From 1 October 2025, Maersk will transition to a transhipment model, rerouting goods through European hubs before they reach US ports.
This means that South African cargo will first stop in Europe, where it will be offloaded and reloaded onto another vessel before heading across the Atlantic, delaying delivery times and increasing costs for exporters.
The decision comes as pressure mounts on local exporters who rely heavily on efficient, predictable shipping lines to meet contractual and market obligations.
In a notice to customers, Maersk confirmed the change and its exit from its current co-share agreement with the Mediterranean Shipping Company (MSC).

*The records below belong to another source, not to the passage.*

     4.519363537  9.600745459 -0.001795245     0.000041947  0.104139114  0.001504126
     4.586944095 -0.240991866 16.557306688    -0.000020731  0.000021053  0.060402346
  length of vectors
     9.242737010 10.611265870 17.182623140     0.123453123  0.104149984  0.060402353

VASP's OUTCAR for polymorph S295, relaxed in r2SCAN+D4
  FREE ENERGIE OF THE ION-ELECTRON SYSTEM (eV)
  ---------------------------------------------------
  free  energy   TOTEN  =      -891.43800426 eV
  energy  without entropy=     -891.43800426  energy(sigma->0) =     -891.43800426
  Edisp (eV):   -2.90792
  in kB      -1.06835    -1.04673    -1.05374     0.00730     0.00906    -0.00933
  external pressure =       -1.06 kB  Pullay stress =        0.00 kB
 VOLUME and BASIS-vectors are now :
 -----------------------------------------------------------------------------
  energy-cutoff  :      600.00
  volume of cell :     1490.33
      direct lattice vectors                 reciprocal lattice vectors
     9.281508280 -0.007459593  0.005363098     0.107718095 -0.050638771 -0.030605374
     4.534513218  9.648187033 -0.004025733     0.000082385  0.103608335  0.001532090
     4.610168252 -0.249712596 16.639028335    -0.000034700  0.000041389  0.060109899
  length of vectors
     9.281512828 10.660644416 17.267694450     0.122898992  0.103619695  0.060109923

VASP's OUTCAR for polymorph S295, relaxed in r2SCAN+rVV10
  FREE ENERGIE OF THE ION-ELECTRON SYSTEM (eV)
  ---------------------------------------------------
  free  energy   TOTEN  =      -876.61455289 eV
  energy  without entropy=     -876.61455289  energy(sigma->0) =     -876.61455289
  in kB      -0.67221    -0.67046    -0.59803     0.02477     0.03433    -0.01011
  external pressure =       -0.65 kB  Pullay stress =        0.00 kB
 VOLUME and BASIS-vectors are now :
 -----------------------------------------------------------------------------
  energy-cutoff  :      600.00
  volume of cell :     1450.99
      direct lattice vectors                 reciprocal lattice vectors
     9.218099796 -0.006864466 -0.000025168     0.108443948 -0.051291031 -0.030830158
     4.518326832  9.550246798  0.004644633     0.000077950  0.104671715  0.001525931
     4.568832109 -0.243593241 16.475956529     0.000000144 -0.000029586  0.060694026
  length of vectors
     9.218102352 10.565155599 17.099435899     0.123860238  0.104682866  0.060694033
# Growing a film: the amorphous limit and substrates: TaVAu2O6, polymorph F2

The nominal charges in TaVAu2O6 are Ta +5, V +5, Au +1 and O -2.

Five copies of S1, of 100 atoms each, were melted in the learned potential at 3200 K, which is superheated and no melting point, and held there for 8 ps. Each liquid was relaxed as it stood, and also cooled from 2400 to 640 K at 55 K/ps and then relaxed.

To melt it, the crystal was expanded and heated in steps. The slowest element's mean square displacement in each step, as the median of the five, and then in each held liquid over its second half:
```
1200 K  0.37 Å²
1600 K  0.77 Å²
2000 K  1.45 Å²
2500 K  2.89 Å²
3200 K  7.76 Å²
in the liquids: 7.6 12.8 11.9 9.8 13.3 Å²
```

Energies in meV/atom at 0 K. Strongest Bragg peak (S1 has 0.99; above 0.5 not counted as a glass). Share of the nominal anions bonded to another one.
```
melt  quench   E - E(S1)  V/V(S1)  Bragg peak  paired anions
   1  at once     +202.3     1.17        0.17           0.03
   2  at once     +184.2     1.19        0.13           0.03
   3  at once     +228.1     1.15        0.18           0.10
   4  at once     +183.5     1.18        0.17           0.03
   5  at once     +195.0     1.16        0.18           0.03
   1  cooled      +138.6     1.21        0.14           0.03
   2  cooled      +108.2     1.15        0.14           0.03
   3  cooled      +133.1     1.27        0.16           0.07
   4  cooled      +119.3     1.19        0.17           0.03
   5  cooled      +135.9     1.18        0.16           0.00
at once: 5 glasses, lowest +183.5, mean +198.6, standard deviation 18.3
cooled: 5 glasses, lowest +108.2, mean +127.0, standard deviation 12.9
```

The samples are small and were cooled in picoseconds, so a real amorphous film would lie lower, and the limit is an upper bound. The standard deviation is between melts, and leaves out the error of the potential. Only lattices were compared, with nothing calculated of the interface or of reactions at it. Matches in large cells often arise by chance.

The pair distribution of all atoms in S1 and in the cooled glasses, broadened by 0.05 Å.

Each close polymorph's matches follow. Planes are indexed in the conventional cell on the first line, and a positive strain stretches the film.

```
F2: C2/m, a b c 17.772 5.788 5.305, angles 90.0 102.5 90.0, from DFT, at this ordering's positions with shared sites taken as one
substrate  face        film plane  cells, film:substrate  area (Å²)  film's strains (%)
InP        (0 0 1)     (0 0 1)                       1:3       52.0  +1.69 -0.63
MgO        (0 0 1)     (0 0 1)                       1:6       52.6  +2.28 -0.05
CaF2       (1 1 0)     (1 0 0)                       2:3       62.1  +2.03 -0.82
Si         (1 1 0)     (1 0 0)                       2:3       62.6  +2.44 -0.42
GaP        (1 1 0)     (1 0 0)                       2:3       62.8  +2.52 -0.34
LiF        (0 0 1)     (2 0 1)                       1:8       63.3  -0.37 -2.83
substrates that match: 8 of 29, the first 6 shown
```

```
F3: C2, a b c 34.887 5.302 5.806, angles 90.0 94.9 90.0, from DFT, at this ordering's positions with shared sites taken as one
substrate  face        film plane  cells, film:substrate  area (Å²)  film's strains (%)
CaF2       (1 1 0)     (1 0 0)                       2:3       62.1  +2.09 -1.13
Si         (1 1 0)     (1 0 0)                       2:3       62.6  +2.50 -0.73
GaP        (1 1 0)     (1 0 0)                       2:3       62.8  +2.59 -0.65
Au         (1 1 1)     (1 1 0)                      1:14      102.1  +0.07 -0.10
SiC        (0 0 0 1)   (4 0 -1)                     1:13      106.4  +0.42 -0.70
AlN        (0 0 0 1)   (4 0 -1)                     1:13      108.3  +1.32 +0.19
substrates that match: 7 of 29, the first 6 shown
```

```
F1: P-1, a b c 5.291 5.800 8.819, angles 99.2 94.7 89.9, from DFT, at this ordering's positions with shared sites taken as one
substrate  face        film plane  cells, film:substrate  area (Å²)  film's strains (%)
CaF2       (1 1 0)     (0 0 1)                       2:3       62.1  +2.29 -1.01
Si         (1 1 0)     (0 0 1)                       2:3       62.6  +2.70 -0.62
GaP        (1 1 0)     (0 0 1)                       2:3       62.8  +2.79 -0.53
MgO        (0 0 1)     (1 0 0)                      2:12      105.2  +2.28 +1.83
Cu         (1 1 1)     (1 0 0)                      2:18       98.8  +0.44 -2.56
BaF2       (1 1 1)     (1 0 0)                       2:6       98.8  +0.42 -2.59
substrates that match: 11 of 29, the first 6 shown
```

```
S6: Cm, a b c 34.826 5.805 5.335, angles 90.0 96.3 90.0, from DFT
substrate  face        film plane  cells, film:substrate  area (Å²)  film's strains (%)
CaF2       (1 1 0)     (1 0 0)                       2:3       62.1  +1.45 -1.10
Si         (1 1 0)     (1 0 0)                       2:3       62.6  +1.86 -0.70
GaP        (1 1 0)     (1 0 0)                       2:3       62.8  +1.94 -0.62
MgO        (0 0 1)     (0 0 1)                      1:12      105.2  +2.00 +2.00
substrates that match: 4 of 29
```

```
S9: P2_1/m, a b c 5.231 5.790 8.947, angles 90.0 103.2 90.0, from DFT
substrate  face        film plane  cells, film:substrate  area (Å²)  film's strains (%)
MgO        (1 1 1)     (0 0 1)                       1:4       30.4  +2.26 -1.97
MgAl2O4    (0 0 1)     (1 0 1)                       1:2       65.0  +0.48 -1.51
Ge         (0 0 1)     (1 0 1)                       1:4       63.9  -0.37 -2.34
GaAs       (0 0 1)     (1 0 1)                       1:4       63.8  -0.45 -2.42
KTaO3      (0 0 1)     (1 0 1)                       1:4       63.4  -0.77 -2.74
LiF        (0 0 1)     (1 0 1)                       1:8       63.3  -0.89 -2.85
substrates that match: 7 of 29, the first 6 shown
```

```
S8: Pmmn, a b c 5.787 17.392 5.221, angles 90.0 90.0 90.0, from DFT
substrate  face        film plane  cells, film:substrate  area (Å²)  film's strains (%)
MgO        (1 1 1)     (0 1 0)                       1:4       30.4  +2.32 -1.79
MgAl2O4    (0 0 1)     (0 0 1)                       1:3       97.5  -1.46 -1.64
InP        (0 0 1)     (0 0 1)                       1:6      104.0  +1.73 +1.54
SiC        (0 0 0 1)   (1 1 0)                      1:12       98.2  +1.98 +0.62
LiNbO3     (0 0 0 1)   (1 0 0)                       1:4       90.6  +1.88 -2.02
Ge         (0 0 1)     (0 0 1)                       1:6       95.9  -2.29 -2.47
substrates that match: 11 of 29, the first 6 shown
```

```
S12: Pm, a b c 5.289 5.805 17.458, angles 90.0 96.8 90.0, from DFT
substrate  face        film plane  cells, film:substrate  area (Å²)  film's strains (%)
CaF2       (1 1 0)     (0 0 1)                       2:3       62.1  +2.35 -1.11
Si         (1 1 0)     (0 0 1)                       2:3       62.6  +2.76 -0.71
GaP        (1 1 0)     (0 0 1)                       2:3       62.8  +2.85 -0.63
InP        (0 0 1)     (1 0 0)                       1:6      104.0  +1.40 +1.15
MgO        (0 0 1)     (1 0 0)                      1:12      105.2  +1.99 +1.74
MgAl2O4    (0 0 1)     (1 0 0)                       1:3       97.5  -1.77 -2.01
substrates that match: 9 of 29, the first 6 shown
```

```
S11: P1, a b c 5.269 5.833 17.667, angles 80.5 83.6 89.9, from DFT
substrate  face        film plane  cells, film:substrate  area (Å²)  film's strains (%)
MgO        (1 1 1)     (0 0 1)                       1:4       30.4  +1.50 -2.68
CaF2       (1 1 0)     (0 0 1)                       2:3       62.1  +2.74 -1.58
substrates that match: 2 of 29
```

Those substrates' conventional cells, in Å, as relaxed in r²SCAN+rVV10:
```
InP      F-43m     5.887 5.887 5.887
MgO      Fm-3m     4.187 4.187 4.187
CaF2     Fm-3m     5.413 5.413 5.413
Si       Fd-3m     5.434 5.434 5.434
GaP      F-43m     5.439 5.439 5.439
LiF      Fm-3m     3.977 3.977 3.977
Au       Fm-3m     4.103 4.103 4.103
SiC      P6_3mc    3.074 3.074 10.063
AlN      P6_3mc    3.101 3.101 4.969
Cu       Fm-3m     3.561 3.561 3.561
BaF2     Fm-3m     6.166 6.166 6.166
MgAl2O4  Fd-3m     8.064 8.064 8.064
Ge       Fd-3m     5.654 5.654 5.654
GaAs     F-43m     5.649 5.649 5.649
KTaO3    Pm-3m     3.982 3.982 3.982
LiNbO3   R3c       5.115 5.115 13.844
```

Under this agreement, known as the AMEX service, Maersk and MSC have jointly operated direct shipments to the US, sharing container space on vessels under the now-defunct 2M Alliance.
That collaboration officially ended in 2023, and now Maersk is pulling back from the route entirely. With Maersk’s withdrawal, MSC will become the only major shipping company offering direct service between South Africa and the US East Coast.
In anticipation of the shift, MSC announced in May that it would boost its service by deploying four additional vessels, increasing its total fleet on the route to eight ships.
The weekly service will operate from the South African ports of Durban, Gqeberha, and Cape Town, before heading directly to key US destinations including New York, Baltimore, Norfolk, Charleston, and Freeport.
However, while MSC’s expanded capacity may offer some relief, concerns remain about whether it can adequately serve all exporters who previously relied on Maersk.
Unathi Sonti, Chairperson of the Maritime Business Chamber, warned that the implications of Maersk’s exit are already being felt, particularly by industries that depend on timely deliveries.
“The number one key to all of that would be for time-sensitive sectors. There will now be issues with them not having the weekly shipping line routes directly to the US,” said Sonti.